During the July meeting held at the Enterprise Center, WSBBC member and president of the Forsyth Tech Small Business Center Allan Younger led a roundtable discussion on how the organization can grow and have a bigger impact on the community.

Younger kicked off the conversation by telling the members in attendance the main thing that prevents business success is not being knowledgeable about the resources that are available. He also mentioned lack of networking and not planning ahead as other key contributors to small business failures.

“A lot of people don’t know that there are a number of resources out there to help us,” he said. “There is no shortage in resources. That’s one of the things we need to try to do as a community, tap into those resources that are available to us.”

Next, Chamber members were asked what they thought would make the Chamber more successful moving forward.

“I know a number of things we can do to make this organization more successful,” he said. “But as the members, it’s important that your input it included.”
Entrepreneur Calvin Patterson mentioned one way the Chamber can grow and create more connections is by bartering services.

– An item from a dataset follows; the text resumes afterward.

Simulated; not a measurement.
{"formula": "NiZnSb", "space_group": "F-43m", "property": "phonon-limited electrical resistivity", "method": {"name": "Harmonic phonons and their coupling to the electrons by linear response in PBEsol, with spin–orbit coupling, and then the Boltzmann equation, whose result our own script scales to the converged plasma energy", "program": "dft", "known_error": "In our tests on 16 heavy metals it gave 0.6 to 1.3 times the measured resistivities, and typically 0.85 times."}, "notes": ["The mesh of phonons stands for a supercell 12 Å wide. The electrons' smearing of 0.4 eV, with which the phonons were calculated, can hide a weak charge-density wave. For the sums over the Fermi surface, the phonons and their coupling were interpolated onto a much denser mesh.", "The wire is a square one along an edge of the cubic cell, whose walls scatter every electron diffusely. Wires in other directions may differ: in our two tests on cubic metals, they gave up to 7% more in NiAl, and about twice as much in ReO₃.", "In our tests on 19 superconductors, which were without spin–orbit coupling, λ in PBEsol missed the value inferred from experiment by a factor of 1.4 on average.", "It's in PBEsol since we don't run r²SCAN's linear response with spin–orbit coupling."], "caution": "Some of these results are doubtful; see the notes after them.", "structure": {"cell": {"a": 5.882}, "sites": [["Ni", "4a", 0, 0, 0], ["Zn", "4c", 0.25, 0.25, 0.25], ["Sb", "4d", 0.75, 0.75, 0.75]], "relaxed_in": "r²SCAN", "starting_structure": "a calculated one from the Materials Project"}, "values": {"resistivity_300K_microohm_cm": 8.0, "resistivity_rise_300K_percent_per_K": 0.36, "resistivity_77K_microohm_cm": 1.3, "resistivity_of_8nm_wire_along_best_of_three_axes_300K_microohm_cm": 18, "current_weighted_mean_free_path_300K_nm": 13, "drude_lifetime_300K_fs": 14, "electronic_thermal_conductivity_by_wiedemann_franz_300K_W_per_m_K": 91, "plasma_energy_eV": 6.6, "root_mean_square_fermi_speed_1e6_m_per_s": 0.86, "states_of_both_spins_at_fermi_level_per_eV_per_atom": 0.37, "electron_phonon_coupling_lambda": 0.31, "transport_electron_phonon_coupling": 0.3, "phonon_energy_below_which_half_of_the_transport_coupling_lies_meV": 16, "phonon_energy_below_which_half_of_the_resistivity_at_77K_lies_meV": 14}, "ground_state": {"method": "r²SCAN", "program": "dft", "energy_above_hull_meV_per_atom": 0, "magnetic_order": "none"}, "notes_on_the_results": {"notes": ["The values aren't for the structure given, but for the one to which it relaxes again in PBEsol without spin–orbit coupling, where its volume is 1.4% smaller.", "In μΩ cm, the resistivity is 1207 times the transport coupling, λ_tr, over the square of the plasma energy in eV, times 0.96 for how fully 300 K excites the phonons, and times 0.99 for the rest: the current favours the states that scatter least, and the bands change within kT of the Fermi level. The rise with temperature and the value at 77 K are by Ziman's formula, which at 77 K lay 10 to 80% above the full Boltzmann equation in our tests.", "The mean free path isn't scaled to the converged plasma energy, and its convergence with the mesh for the Fermi surface wasn't checked. With an eighth of the points on the mesh for the Fermi surface, the resistivity comes out 5% lower, and the wire's differs by 2%. The full mesh's density of states is within 3% of the converged one. The phonons' own mesh wasn't refined. The phonons were calculated directly at none of the wavevectors that would double the primitive cell, so an instability there could be missed."]}, "run_times": {"this_property": ["PBEsol single point (3 atoms, 6×6×6 k-mesh): 3 s on 4 vCPUs (Intel Xeon 6975P-C).", "PBEsol relaxation, 2 runs (3 atoms): 3 s (9×9×9 k-mesh, 5 steps) and 7 s (16×16×16 k-mesh, 4 steps) on 4 vCPUs.", "PBEsol+SOC DFPT electron–phonon coupling with its ground state, Boltzmann resistivity and Eliashberg equations (3 atoms, 9×9×9 k-mesh, 3×3×3 q-mesh, 24×24×24 fine k- and q-mesh): 11 min on 60 vCPUs (Intel Xeon).", "Together these used 11 vCPU-hours."]}}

According to Patterson, bartering, a system of exchange where goods or services are directly exchanged for services or other goods without using money will help black business owners network with each other while growing their own business at the same time.

“Bartering is something that can be found at the foundation of African-American culture,” said Patterson. “As members of the Chamber, we should be planting that seed. While everyone won’t be willing to go back in the past, some people will be willing to barter.”

Patterson noted advantages of adopting a bartering system are: no money needed, both parties get what they need, and gained exposure. Disadvantages include trustworthiness of parties and setting the correct value for services and goods.

Other points made during the roundtable included more resources for administrative assistance, more exposure for Chamber members, creating larger social media presence, more social functions, and connecting with young entrepreneurs in the area. A number of people who were attending their first WSBBC meeting mentioned although there are a lot of black business owners in the area, many don’t even know the Chamber exists.

Following the roundtable discussion, WSBBC program and event chair Gloria Hairston noted that in an attempt to grow the organization, they have been working on a business spotlight project that will highlight different black-owned businesses in the area. She also invited those who are still trying to find out how to start a business to join the organization as well.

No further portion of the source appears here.